_Selected passage_
New Orleans Pelicans

My body. My mind. The idea of my life seems like a symbol.
— Spillage

Anthony Davis is a human being, but he’s also the Theory of Everything and all three legs of the Death Tripod. It’s possible that the pressure of being the human face of the sport’s next evolutionary leap could perhaps take a toll on him. Except it won’t. The Pelicans, flawed and misaligned as they are, are poised to kick the shit out of bluebloods and old money contenders, all in the name of progress. He’s only a symbol until he burns your mansion down and leads a peasant uprising.

New York Knicks

There are still lofty dreams, meager desires. And still silliness.
— Situations at Hand

When I was researching this year’s Knicks, my computer shut down without warning, which is better than anything I could have come up with anyway. There an infinite void in Madison Square Garden pulling apart reality particle by particle. That said, no one’s ever gone inside a black hole before—it could be a blast! In times like these, it’s important to stay positive if you’re a Knick fan. Mean mugs from Yung Porzingis, Carmelo taking 40 field-goal attempts, Phil Jackson book recommendations sponsored by Draft Kings. The sky is the limit, within reason.

Oklahoma City Thunder

Well I been to the edge
and there I stood and looked down.
You know I lost a lot of friends there.
I got no time to fuck around
Fuck you!

— Ain’t Talkin Bout Love

Kevin Durant and Russell Westbrook aren’t kids anymore. They are suddenly salt-and-pepper origami paper tigers who are being called out for facing the Black Lodge with imperfect courage and having the gall to be unlucky in love. Jeff Green, Thabo Sefolosha, Scott Brooks, Derek Fisher, the city of Seattle, and James Harden, all gone, ghosts for a depressing campfire tale. Free agency looms like hangover at a board meeting. No more time to fuck around.

Orlando Magic

Working on the edge. Losing my self-respect for a man who presides over me.
The principles of his creed—punch in, punch out, eight hours, five days.
Sweat, pain, and agony.

— This Ain’t No Picnic

This is what it’s like playing for Scott Skiles.

Philadelphia 76ers

Was this our policy? Ten long years. Not one domino shall fall.
— Viet Nam

Although not quite for a decade, the 76ers’ plan was to continue to trot out doomed patsy rosters. While the team tanks, Sam Hinkie’s been collecting a cache of “process” chips in hopes of swapping that potential for something kinetic. Jahlil Okafor looks to interrupt the inertia and flick that first domino with his humongo hands. “It’s now or never” hasn’t been the case in Philly for a long time, but at least the team seems to be taking a step to distance itself from never-er.

_Action item_
According to the selected passage, what happened to the writer's computer during research on this year's Knicks?

_Supplied records_

DFT results

With GGA-PBEsol, we obtain for HfTi<sub>2</sub>Si<sub>6</sub> (C222) a bulk modulus of 151 GPa. With PET-OMAD-S+D3(BJ) (machine-learned potential), we obtain for 2H-WS2 (P63/mmc) (-2% biaxial strain in the (0001) plane) an energy relative to the unstrained cell of 14.06 meV/atom and a mean in-plane stress, positive in tension of -7.095 GPa.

{"compound": "V2MgO4", "space_group": "I41/a, no. 88", "method": "r²SCAN+U", "shear modulus of elasticity [GPa]": 71, "tensile modulus [GPa]": 187}
{"compound": "Ru2Mg2Ca3Si2", "space_group": "I4/mmm, no. 139", "method": "r²SCAN+rVV10", "shear modulus of elasticity [GPa]": 34, "tensile modulus [GPa]": 83}
{"compound": "MgPdBr6", "space_group": "P-31c", "method": "r²SCAN", "shear modulus of elasticity [GPa]": 8, "tensile modulus [GPa]": 21}
{"compound": "Ba3ZnO4", "space_group": "Cmm2", "method": "r²SCAN", "shear modulus of elasticity [GPa]": 29, "tensile modulus [GPa]": 77}
{"compound": "Hf6ScN9", "space_group": "C2/m, no. 12", "method": "r²SCAN", "shear modulus of elasticity [GPa]": 130, "tensile modulus [GPa]": 331}
{"compound": "Ba6IrO8", "space_group": "Fm-3m", "method": "r²SCAN", "shear modulus of elasticity [GPa]": 35, "tensile modulus [GPa]": 92}
{"compound": "Ga4Co14Fe12Rb", "space_group": "P4/mmm, no. 123", "method": "r²SCAN", "shear modulus of elasticity [GPa]": 42, "tensile modulus [GPa]": 110}
{"compound": "MoO3 (molybdenum trioxide)", "space_group": "P213, no. 198", "method": "r²SCAN+U", "shear modulus of elasticity [GPa]": 26, "tensile modulus [GPa]": 69}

HSE06 predicts that Ca$_{3}$SiO$_{5}$ in R3m has a computed E$_{g}$ (direct) of 5.06 eV.
HSE06 gives La$_{2}$NH$_{3}$ in Pn$\bar{3}$m a computed E$_{g}$ (direct) of 1.12 eV, a bandgap calculated with spin–orbit coupling (SOC) of 1.05 eV, a density ρ of 5.32 g/cc and a formation energy with respect to competing phases of 105 meV per atom.
r²SCAN predicts that Sn2(BF4)F3 in Pnma has a computed E$_{g}$ (direct) of 4.81 eV.
r²SCAN predicts that La$_{3}$N$_{4}$H$_{3}$ in I4mm has a computed E$_{g}$ (direct) of 1.19 eV.
HSE06 predicts that CsPt2Se3 in R-3m has a computed E$_{g}$ (direct) of 1.78 eV and a bandgap calculated with spin–orbit coupling (SOC) of 1.62 eV.
HSE06 predicts that TaCa$_{2}$SbO$_{7}$ in P$\bar{4}$m2 has a computed E$_{g}$ (direct) of 2.64 eV.
HSE06 gives KLiBa$_{2}$O$_{2}$F$_{4}$ in Cmc2$_{1}$ a computed E$_{g}$ (direct) of 4.46 eV and a bandgap calculated with spin–orbit coupling (SOC) of 4.45 eV.
HSE06 predicts that AgHgVO4 in P21/c has a computed E$_{g}$ (direct) of 2.61 eV.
cubic perovskite BaPaO3 / DFT-r2SCAN / formation energy from the elements: -3.45 eV/atom
germanium(II) sulfide [Pca21, No. 29] / r2SCAN+D4 / calculated ΔE (lowest direct gap − fundamental gap, free-standing 1L): 0.00 eV / single-layer E_vac − E_VBM (E_vac − EF for a metal): 5.17 eV / vacuum level difference across the freestanding monolayer: 0.00 eV / calculated bandgap difference ΔEg (isolated layer minus bulk crystal): 1.00 eV / areal magnetization of an isolated monolayer: 0 μB per nm²
BCl2(OCH2CF3) (temp. 150°C) / B3LYP-D3(BJ) energies with OrbMol vibrations in transition-state theory / log10 of the oxide selectivity: -6.49
Yb3Si5 [P-62m, No. 189] / r2SCAN+rVV10 / density: 7.11 g/cm^3 / signed distance to the hull of all other phases (positive above): 8 meV per atom / E_coh per atom: 4.48 eV/atom / total DOS at the Fermi energy: 0.84 per eV per atom
CuCdI3 [R-3m] / optB86b-vdW / density: 5.79 g/cm^3
CsCaBi [P4/nmm, No. 129] / r2SCAN+rVV10 / density: 4.76 g/cm^3 / signed distance to the hull of all other phases (positive above): -99 meV per atom / E_coh per atom: 2.77 eV/atom
Er2Rh3Ge [R-3m] / DFT-r2SCAN / volume: 17.3 A^3/atom
BaAu2 [P6/mmm, No. 191], (10-12) surface / DFT-PBE / WF: 2.48 eV
Cd4Zn [P-3m1, No. 164] / r2SCAN+rVV10 / volume: 19.9 A^3/atom
Al Σ5(310) STGB with Co–Y co-segregation / VASP (PBEsol) / specific grain-boundary energy: -0.726 J/m2 / energy change on solute segregation: -1.03 eV per solute / expansion normal to the grain boundary: 1.34 Å
Hf2WB6 [R-3m] / DFT-r2SCAN / formation energy from the elements: -0.75 eV/atom
tribarium silicate [I4/mcm, No. 140] / DFT-r2SCAN / density: 5.75 g/cm^3 / signed distance to the hull of all other phases (positive above): -5 meV per atom / E_coh per atom: 5.93 eV/atom
Ac2Pt [R-3m, No. 166] / DFT-r2SCAN / formation energy from the elements: -0.90 eV/atom
Cs3Li2Y5O10 [R3m, No. 160] / DFT-r2SCAN / density: 5.15 g/cm^3 / signed distance to the hull of all other phases (positive above): 46 meV per atom / E_coh per atom: 5.67 eV/atom
Ca2Tl3Bi3 [Pmmm], (001) surface / r2SCAN+rVV10 / specific surface energy: 0.51 J/m2
Ba2NbO4 [I4/mmm, No. 139], no spin / r2SCAN+rVV10 / formation energy from the elements: -3.09 eV/atom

monoclinic HgC₄N₂H₄Br₂ in C2/m, no. 12, (1 0 0) slab, 17.9 Å slab by MS2 -> EA 3.64 eV
Li₂KSb, (010) film, thickness: approx. 14 Å, indexing: ordered cell, substitution: In for outermost Li by HISS+SOC -> EA 3.27 eV
Cd2SnGeAs4 in I-4, (100) surface, 12.0 Å film by r²SCAN -> EA 4.11 eV
Cs2LiSb in Cmcm, (010) surface, 17.5 Å film by SG4 -> EA 1.66 eV
ZnTe, (1 1 0) slab, 12.8 Å slab by r²SCAN -> EA 3.27 eV; vs measured: ZnTe (F-43m): electron affinity = 3.5 eV (approximate value)
monoclinic CsCl₂ in C2/m, no. 12, (0 1 0) slab, 7.1 Å slab by HLE16 -> EA 5.60 eV
monoclinic AlAuS₂ in P2/c, no. 13, (0 1 0) slab, 14.1 Å slab by LDA -> EA 4.23 eV
monoclinic Ga₂S₂Te in Cc, no. 9, (0 1 0) slab, 6.9 Å slab by r²SCAN -> EA 4.27 eV
tetragonal PdSrTe in I4₁md, no. 109, (1 1 0) slab, 18.8 Å slab by SCAN+rVV10 -> EA 3.25 eV
TiO2, (001) film, about 7 Å thick, with Ta for the outermost Ti by LDA -> EA 3.84 eV
orthorhombic Sn₂PbS₂Se in Cmc2₁, no. 36, (1 1 0) slab, 5.7 Å slab by HSE06 -> EA 2.94 eV
monoclinic Ca₂N₂I in C2/c, no. 15, (0 1 0) slab, 8.1 Å slab by LDA -> EA 2.60 eV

Computed values

SrAgIn2Sn (I4mm) / DFT-PBEsol / lowest zone-centre optic mode frequency (negative when imaginary) 49.16 cm-1
YScPd$_2$ (P4/mmm, #123) / DFT-PBEsol / lowest zone-centre optic mode frequency (negative when imaginary) 90.87 cm-1
Mg$_3$Pd$_3$Ga$_2$ (Cmcm, #63) / DFT-PBEsol / lowest zone-centre optic mode frequency (negative when imaginary) 29.25 cm-1
Sc4FeAl3 (P4/mmm) / SevenNet-0 (machine-learned potential) / lowest zone-centre optic mode frequency (negative when imaginary) 55.73 cm-1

Simulation summary

Within HISS+SOC, Zn$_{2}$Au$_{2}$La [I4/mmm, No. 139] (uniaxial strain ε = +0.5% along [001]) is found to have a D(E) averaged from about 0.2 eV below to about 0.2 eV above E$_{F}$ of 0.464 states/eV per atom, a strain energy of 0.085 meV per atom and a uniaxial stress σ (positive in tension) of 0.277 GPa.
Within DFT-r2SCAN, Ba3CaTe4 [Cmmm] is found to have a lattice parameter a of 9.768 angstrom, a lattice constant b of 13.81 angstrom, a unit-cell parameter c of 4.883 angstrom, a density of 4.853 g/cm3, an average nearest-neighbor distance ⟨d$_{NN}$⟩ of 3.395 angstrom and a shortest bond length from Ca to its first coordination sphere of 3.332 angstrom.
ScAsO4 [Cmmm] was studied in AK13, where its electron band mass equals 0.44 m₀.
Within DFT-r2SCAN, kesterite SnZnCu$_{2}$S$_{4}$ (uniaxial strain ε = -3% along [001]) is found to have a strain energy of 2.920 meV per atom and a uniaxial stress σ (positive in tension) of -1.527 GPa.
Simulation summary

r²SCAN+rVV10 with HSE06 band edges run on SrWO₄ (001) covered by CoAsS (010) finished: valence band offset of the film with respect to the substrate = 3.10 eV, conduction band offset of the film with respect to the substrate = -1.07 eV
HSE06 + spin-orbit coupling run on GaN/In₀.₂₅Al₀.₁₂₅Ga₀.₆₂₅N interface, strained to GaN (0001) finished: conduction band offset of the second layer with respect to the first layer = -0.527 eV, computed E_g(first layer) = 3.22 eV, computed E_g(second layer) = 2.45 eV
r2SCAN meta-GGA run on tetragonal Zr₅MoZn₄ (P4/mmm) finished: net spin moment = 0.00 μB per atom
r2SCAN meta-GGA run on rhombohedral Ba₃Mo₂O₉ (R-3c) finished: ΔE_f = -2.80 eV/atom
r²SCAN with HSE06 band edges run on Co₃Ti on top of amorphous Al₂O₃ (remark: a learned potential made the glass; doubtful) finished: p-type barrier height = 4.17 eV
r²SCAN with hybrid band edges run on 4H-SiC–amorphous Hf₀.₉Al₀.₁O₁.₉₅ interface (remark: a learned potential made the glass) finished: hole barrier height = 2.28 eV
r²SCAN+rVV10 with HSE06 band edges run on CdTe (100) covered by AgScO₂ (01-12) finished: valence band offset of the film with respect to the substrate = -1.29 eV, conduction band offset of the film with respect to the substrate = 0.943 eV
r²SCAN+rVV10 with HSE06 band edges run on MoSe₂ (0001) covered by LiAlGe (110) finished: valence band offset of the film with respect to the substrate = 1.06 eV, conduction band offset of the film with respect to the substrate = -0.0129 eV
r2SCAN meta-GGA run on (30-31) hexagonal ScFeGe surface (P-62m) finished: E_surf = 1.73 J/m²
r²SCAN+rVV10 run on Bi₂O₃ (010)/Sb₂Te₃ (0001) finished: ideal work of separation = 0.271 J/m², minimum distance across the interface d_min = 3.14 Å, interface dipole Δ = -0.133 eV
r²SCAN+rVV10 run on BaSnO₃ (110)/CuInSe₂ (110) finished: ideal work of separation = 1.29 J/m², minimum distance across the interface d_min = 2.21 Å, interface dipole Δ = -0.449 eV
r²SCAN+rVV10 run on R-3m NaN3(01-12) on Pbca HfO2(010) finished: ideal work of separation = 1.08 J/m², minimum distance across the interface d_min = 2.14 Å, interface dipole Δ = -2.03 eV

Calculated properties

With scalar-relativistic MP2, we obtain for a two-atom system of uncharged Li and F in free space (lowest electronic state found, head-on collision, by centre-of-mass energy) (remark: not checked against measurements; less sure, as one determinant describes the pair poorly) a distance of closest approach at 1000 eV of 0.1642 angstrom and a distance of closest approach at 3000 eV of 0.0810 angstrom.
Simulation summary

At the PBE+U level, Ca4Ni6O13 [Fmm2] shows an a of 12.74 Å, a lattice constant b of 12.75 Å and a cell parameter along the c axis of 9.007 Å.

According to DFT-PBE, V6Co6B [Fd-3m] has a ΔH_f of -0.14 eV atom⁻¹.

r2SCAN+rVV10 gives SrCu2Te2 (Pnma) a total magnetic moment per atom of 0.0 μB per atom. DFT-PBEsol predicts that Pt2ZrAl (P63/mmc) has a total magnetic moment per atom of 0.0 μB per atom.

First-principles data

trigonal In₄Ti₈CN₃ (space group P3̄m1) / r2SCAN meta-GGA / V/N: 14.5 Å³ per atom
rhombohedral SnCdNa₂Cl₆ (space group R3) / r2SCAN+rVV10 / average electron effective mass: 0.87 m_0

_Exercise result_
It shut down without warning.